I have been reading a wonderful book called Hope Against Hope by Nadezhda Mandelstam. At the beginnin of the book, before the introduction even, there is a copy of an obituary for Nadezhda Mandelstam written by Joseph Brodsky, a post Stalinist Soviet poet. Brodsky starts out his introduction thusly: "Of the eighty-one years of her life, Nadezhda Mandelstam spent nineteen as the wife of Russia's greatest poet in this century, Osip Mandelstam, and forty-two as his widow."

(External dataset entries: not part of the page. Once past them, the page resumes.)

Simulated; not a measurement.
{"formula": "CuInSe2", "space_group": "I-42d", "property": "barrier to an atom's migration", "of": {"atom": "Cu", "mechanism": "interstitial", "path": "the easiest"}, "method": {"name": "r²SCAN in a supercell, on paths from nudged elastic bands in the learned potential PET-MAD", "program": "The DFT code, with UPET 0.3.1 and ASE 3.30 for the paths"}, "notes": ["The barrier is the least energy, above the lowest form of one isolated interstitial, at which the hops that were found join into an endless path. The energy to make the interstitial, its binding to other defects, and zero-point motion are left out.", "The potential's own values, the hops' lengths and the size corrections come from structures that the learned potential PET-MAD relaxed and DFT didn't. The potential was trained on r²SCAN.", "Each energy has its own size correction, for the strain between the defect and its periodic copies, which the potential finds in a cell of 320 atoms.", "Fixed settings of the search for hops, unless a run says otherwise: BFGS relaxes the defect's forms to 0.015 eV/Å or for 150 steps, whichever comes first. A band starts with 5 to 9 images between its ends, and has springs of 1 eV/Å² and the improved tangent. FIRE moves it to 0.3 eV/Å or for 25 steps, and then, with its top image climbing and looser limits for the others, to 0.04 eV/Å or for 80 steps. A band that passes a resting place is split there. A top image that hasn't settled is then moved on its own, by BFGS. A hop is given up if its ends relax to other places, if over 0.12 eV/Å is left on its top image, or if an atom jumps over 2.2 Å between images. In a larger cell BFGS relaxes each form and saddle to 0.01 eV/Å or for 110 steps, with a saddle kept from moving along its band. Any band still running 120 minutes into the search is stopped, and so is any relaxation at 180 minutes.", "Fixed settings of DFT's correction of a hop: it takes up to 10 quasi-Newton steps, which start from the potential's force constants and move no atom over 0.2 Å. They end once the next is predicted to change the energy by under 0.02 eV, or 0.06 after the last that is allowed, and that change is added. A saddle whose first forces reach 0.15 eV/Å (rms) is also tested by a step off it.", "The remaining notes are on the crystal's structure and ground state.", "r²SCAN puts Cu's and Ag's filled d levels too high, so such a compound's gap is typically 0.6 to 1.1 eV too narrow, and can close."], "caution": "Some of these results are doubtful; see the notes after them.", "values": {"barrier_eV": 0.15, "path_crosses_the_crystal": "along a, or along a like direction in a separate row", "hops_calculated_in_DFT": [{"between": "form B and form B", "length_Å": 2.5, "direction": "in the ac plane", "saddle_above_the_lowest_form_eV": 0.15}, {"between": "form B and form C", "atoms_move_by_Å": [2.53, 1.21], "saddle_above_the_lowest_form_eV": 0.26}, {"between": "form B and form C", "atoms_move_by_Å": [1.31, 1.21], "saddle_above_the_lowest_form_eV": 0.26}], "energy_above_the_lowest_form_eV": {"form B": 0.0, "form A": 0.05, "form C": 0.26}, "neighbours_of_the_moving_atom": {"at_the_limiting_saddle": "3 Se at 2.49 to 2.70 Å, 2 In at 2.84 Å and 2 Cu at 2.37 to 2.48 Å", "nearest_other_atom_there": "Se at 3.15 Å", "nearest_Se_there_had_they_not_moved": "2.37 to 2.77 Å"}, "size_correction_in_the_barrier_eV": 0.01, "by_the_learned_potential_alone": {"barrier_eV": 0.24, "energies_along_the_limiting_hop_without_size_correction_eV": [0.02, 0.08, 0.19, 0.24, 0.22, 0.1, 0.03], "limiting_hop_bows_by_Å": 0.6}}, "structure": {"cell": {"a": 5.803, "c": 11.672}, "sites": [["Cu", "4a", 0, 0, 0], ["In", "4b", 0, 0, 0.5], ["Se", "8d", 0.2203, 0.25, 0.125]], "relaxed_in": "r²SCAN", "starting_structure": "a measured one from the Crystallography Open Database"}, "ground_state": {"method": "r²SCAN", "program": "dft", "energy_above_hull_meV_per_atom": 0, "magnetic_order": "none"}, "notes_on_the_results": {"notes": ["The supercell has 64 atoms and repeats every 11.6 Å, with the crystal's lattice held. The interstitial is neutral, since the crystal comes out as a metal. If the real one has a gap, its interstitial may be charged, and have another barrier.", "As the potential relaxes it, without DFT, the interstitial can rest in several forms. Form A is at (0.00, 0.00, 0.74), with 4 Se at 2.56 Å and 3 In at 2.96 to 3.09 Å. Form B, which is 0.02 eV higher, is at (0.10, 0.61, 0.05), with 3 Se at 2.41 Å and 1 In at 2.70 Å. Form C, which is 0.20 eV higher, is a pair of Cu atoms 2.38 Å apart, in place of one on a site of Cu.", "For 1 of the other forms, DFT's energy is that of a structure which the potential relaxed and DFT didn't, since DFT's forces on it were already small. The path also needs 1 other kind of hop, with a lower saddle, which this calculation left to the potential.", "On the potential's interstitial and saddle, r²SCAN found forces of 0.05 eV/Å (rms). Relaxing them in r²SCAN moved atoms by up to 0.15 Å. That took 1 step for the interstitial and 1 step for the saddle.", "No barrier is given for all three directions, since what the learned potential takes for a saddle is, in DFT, lower than the place that it leads from, so the true saddle wasn't found.", "In the supercell the potential has 0.23 eV for the saddle that limits its own easiest path, and on the same structures, with no atom moved, a second potential, PET-OMat, has 0.20 eV.", "The search follows a limited number of forms and hops, and can miss a lower path. Of 17 candidate hops, 14 were followed to a saddle, and 2 of those proved to be several hops in a row."]}, "run_times": {"this_property": ["The learned potential PET-MAD, relaxations and nudged elastic bands for an interstitial's hops (65 atoms, at least 14 paths, minima and saddles relaxed again with 321 atoms): 12 min on 16 vCPUs (AMD EPYC).", "The learned potential PET-MAD, finite-difference Hessian to precondition DFT's steps, 6 runs (65 atoms): 31 to 35 s each on 4 vCPUs (AMD EPYC), summing to 3.4 min.", "r²SCAN single point, 11 runs (65 atoms, 32 k-points): 5.0 to 13 min each on 16 vCPUs, summing to 1.8 h.", "Together these used 33 vCPU-hours."]}}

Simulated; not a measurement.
{"formula": "W3CrB2", "space_group": "Fmm2", "property": "optical response and colour of a metal", "method": {"name": "r²SCAN", "program": "dft", "known_error": "In our tests on 21 metals, its reflectance near 633 nm missed the measured one by 4 percentage points in the median, but by 19 to 28 in copper, TiN and AuAl₂, and in an earlier test by 38 in VN."}, "notes": ["The spectrum is that of independent particles, without local fields or spin–orbit coupling. The free electrons' damping isn't calculated, but taken as 0.1 eV. The transitions between bands are smeared by 0.1 eV, and their lifetimes, which would smooth peaks and dips, are left out.", "A reflectance is a flat surface's at normal incidence, and the colour is that of its mirror reflection in daylight. They and ε are means over polarisations. The film is free-standing and has that mean ε, and the sunlight is AM1.5G. The sphere is far smaller than the wavelength, and a value for a range is a mean over photon energy.", "These are the figures of the magnetic order that is given, and can change much with that order. The plasma energy and colour can be far off if the moments are false.", "The lowest plasmon is taken as the first energy at which ε₁ rises through zero with an ε₂ under 2, or under 5 if that zero is sharp.", "The remaining notes are on the crystal's structure and ground state.", "r²SCAN puts the magnetic metals Cr, Fe and Co too low in energy beside many of their compounds, so one that has been made can seem unstable, most of all where that element is among its competing phases.", "A non-collinear magnetic order, of which none was calculated, may be lower.", "r²SCAN can give a metal moments that are too large, or that the real one lacks, and can choose the wrong order."], "caution": "The crystal's structure or ground state is in some doubt; see the notes after the results.", "structure": {"cell": {"a": 4.648, "b": 7.821, "c": 7.729}, "sites": [["W", "4a", 0, 0, 0], ["W", "8c", 0, 0.168, 0.3314], ["Cr", "4a", 0, 0, 0.6571], ["B", "8b", 0.25, 0.25, 0.0826]], "relaxed_in": "r²SCAN", "starting_structure": "a calculated one from the Open Quantum Materials Database"}, "values": {"unscreened_plasma_energy_of_free_electrons_eV": 4.0, "least_unscreened_plasma_energy_over_polarisations_eV": 3.66, "polarisation_of_plasmon_and_onset": "along a", "lowest_plasmon_eV": null, "interband_onset_eV": null, "reflectance_percent": {"450 nm": 52, "550 nm": 53, "633 nm": 55, "650 nm": 55}, "permittivity_at_633_nm": {"ε1": 4.1, "ε2": 26}, "interband_ε2": {"0.5 eV": 66, "0.75 eV": 49, "1 eV": 38, "1.25 eV": 36, "1.5 eV": 31, "2 eV": 25, "3 eV": 21, "5 eV": 13}, "colour_CIELAB": {"L*": 78, "a*": 1, "b*": 1, "C*": 2}, "sunlight_absorbed_by_an_opaque_piece_percent": 42, "daylight_through_a_10_nm_film_percent": 19, "width_of_hyperbolic_range_eV": 0.0, "absorption_of_a_small_sphere_in_water_um2_per_um3": {"400 to 700 nm": 11, "700 to 1350 nm": 4.1}, "mean_interband_ε2_from_800_to_2500_nm": 42}, "ground_state": {"method": "r²SCAN", "program": "dft", "energy_above_hull_meV_per_atom": 78, "magnetic_order": "ferromagnetic", "kind_of_order_is_decided_in_this_method": false}, "notes_on_the_results": {"notes": ["The free electrons' plasma energy is 4.00 eV (4.5 along a, 3.8 along b and 3.7 along c). The plasmon is given for light polarised along a, where the crystal conducts best. That polarisation's ε₁ first rises through zero at 1.74 eV, but with an ε₂ of 20 that is too damped to count as a plasmon. That polarisation has no plasmon up to 24 eV.", "For light polarised along a, the ε₂ of the transitions between bands is already over 1 at 0.3 eV, the lowest energy that is looked at, so no onset is given.", "At 633 nm, depending on the polarisation, it reflects 49% along a, 57% along b and 59% along c, a contrast of 10 points.", "The absorption of a small sphere of it in water has no strong, clear peak between 0.5 and 5 eV, but rises to 37 μm² per μm³ by 5 eV. The sphere's plasmon needs ε₁ near −3.5 and a small ε₂.", "From 3.05 eV to 5.32 eV, ε₁ is negative for one polarisation and positive for another, and that is the widest of several such stretches. But to count as hyperbolic it has to be larger in size than ε₂ in both, and no such range is 0.05 eV wide. Within that stretch it comes nearest at 3.80 eV, where ε is 4.7 + 15i along a, −1.8 + 16i along b and −0.07 + 16i along c.", "The remaining notes are on the crystal's structure and ground state.", "The magnetic order is undecided, since the lowest states are too close to rank with confidence."]}, "run_times": {"this_property": ["r²SCAN single point with independent-particle optics (6 atoms, 1,536 k-points, 384-point k-mesh for the optics, 78 bands, k·p interpolation between the k-points, spin-polarised): 64 s on 16 vCPUs (Intel Xeon)."]}}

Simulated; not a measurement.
{"formula": "CaV2O(PO4)2", "space_group": "Pnma", "property": "magnetic ordering temperature, exchange couplings and magnons", "method": {"name": "r²SCAN+U (U = 1 eV on V) fit to collinear orders' energies, with a classical Monte Carlo", "program": "The DFT code and UppASD 6.0.2", "known_error": "On oxides and fluorides with a U it was mostly too low, and came within a quarter of the measured ordering temperature for 7 of 9 in our first test but only 1 of 11 in a second, where it gave 0.1 to 2 times the measured one, and it was far too high for a ferromagnetic iodide."}, "notes": ["These values belong to the calculated collinear order, which may well not be the real one, and another order would have others.", "The couplings are from the energies of collinear orders, with the relaxed crystal held. 13 runs were made, in cells of up to 112 atoms. The k-meshes have 12 to 24 points.", "The Curie–Weiss temperature is much rougher than an ordering temperature, and can have the wrong sign where couplings compete.", "A coupling's neighbours are the number of such pairs that an atom of its first site has, on average.", "With the same couplings, quantum spins S would have mean-field and Curie–Weiss temperatures (S + 1)/S times as large as these classical ones.", "With a U the couplings and magnons may still be too strong. Classical spins order too low, which can hide that in the temperature.", "An element's sites are numbered as they come in the structure.", "The remaining notes are on the crystal's structure and ground state.", "In our tests on oxides, the gap in r²SCAN with a U missed measured ones by 0.5 eV on average, and was about as often too wide as too narrow.", "r²SCAN+U can choose the wrong magnetic order, or give one to a crystal that really has none."], "caution": "The crystal's structure or ground state is in some doubt; see the notes after the results.", "values": {"curie_temperature_K": 27, "mean_field_temperature_K": 113, "curie_weiss_temperature_K": 111, "model_keeps_the_order": true, "magnon_bandwidth_meV": 49, "spin_wave_stiffness_meV_Å2": 17, "exchange_stiffness_pJ_per_m": 0.16, "mean_spins_with_what_they_induce_μB": {"V1": 2.0, "V2": 2.0}, "chief_couplings": [{"pair": "V1–V1", "distance_Å": 3.24, "neighbours": 2, "J_meV": 4.9}, {"pair": "V1–V2", "distance_Å": 3.47, "neighbours": 2, "J_meV": 12.1}, {"pair": "V1–V2", "distance_Å": 5.31, "neighbours": 2, "J_meV": 0.32}, {"pair": "V1–V2", "distance_Å": 5.73, "neighbours": 2, "J_meV": 0.31}, {"pair": "V1–V2", "distance_Å": 5.75, "neighbours": 2, "J_meV": -0.6}, {"pair": "V2–V2", "distance_Å": 5.16, "neighbours": 2, "J_meV": -0.5}]}, "structure": {"cell": {"a": 14.141, "b": 6.485, "c": 7.335}, "sites": [["Ca", "4c", 0.2192, 0.25, 0.1137], ["V", "4a", 0, 0, 0], ["V", "4c", 0.1189, 0.25, 0.6494], ["P", "4c", 0.3095, 0.25, 0.6143], ["P", "4c", 0.4314, 0.25, 0.1391], ["O", "4c", 0.0074, 0.25, 0.505], ["O", "4c", 0.0567, 0.25, 0.8775], ["O", "4c", 0.2357, 0.25, 0.4596], ["O", "4c", 0.2486, 0.25, 0.7883], ["O", "4c", 0.4816, 0.25, 0.3271], ["O", "8d", 0.1281, 0.5549, 0.1092], ["O", "8d", 0.1347, 0.5636, 0.6294]], "relaxed_in": "r²SCAN+U (U = 1 eV on V)", "starting_structure": "a measured one from the Crystallography Open Database"}, "ground_state": {"method": "r²SCAN+U", "program": "dft", "energy_above_hull_meV_per_atom": 0, "magnetic_order": "ferromagnetic", "kind_of_order_is_decided_in_this_method": false}, "notes_on_the_results": {"notes": ["They are fitted to E = −Σ J e·e over pairs of unit vectors, so a positive J favours parallel spins. There are 7 couplings, out to 6.1 Å, which take in those of longer bonds. Of the couplings, 1 is too small to tell from none, and taken as none. The fit misses the energies by 0.12 meV per spin, where those energies span 24 meV per spin.", "All of one atom's couplings add up to: V1 +34.0, V2 +23.2 meV.", "In the model this order is stable against every small turn, so no spiral, canting or other order lies lower.", "The magnons are from linear spin-wave theory without anisotropy. Their stiffness is the geometric mean of three principal values that run from 7.3 to 43 meV Å².", "The remaining notes are on the crystal's structure and ground state.", "The magnetic order is undecided, since the lowest states are too close to rank with confidence."]}, "run_times": {"this_property": ["r²SCAN+U single point, 13 runs (spin-polarised): from 30 s (56 atoms, 24 k-points) to 1.9 min (112 atoms, 12 k-points) on 16 vCPUs (AMD EPYC), summing to 14 min.", "UppASD, classical Heisenberg Monte Carlo temperature scan with the model's ground state and spin waves (8 spins and 40 couplings per cell, supercells of some thousands of spins): 18 s on 16 vCPUs (Intel Xeon).", "Together these used 3.8 vCPU-hours."]}}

So basically the book is Nadezhda Mandelstam’s memoir of life as the wife of a banned poet under the Stalin regime. It is a fascinating read. Much of the book has been more on philosophy and an explication of various attitudes prevalent in Soviet Russia before, during, and after various purges. One of the main ideas Mandelstam keeps going back to is the failure of humanism in Soviet Russia. I am fascinated by humanism and therefore find this very interesting. Anyway, earlier I blogged about a book I was reading called The Stalin Epigram by Robert Little about a scathing poem Osip Mandelstam (Nadezhda’s husband) wrote about the one he dubbed in the original version, “the Kremlin mountaineer,” and the aftermath of the poem’s writing. That novel got me interested in the story of Mandelstam and his widow’s memoir is marvelously insightful. It makes me want to study the greats of the Stalin era, Bulgakov, Mandelstam, Pasternak, and many others of whom I have not yet heard. It also makes me want to study poetry. Not just the reading but the writing.

There were some other things I wanted to blog about too but I do not think I will get to them tonight. They are just not quite ready yet, and they are to me quite dear.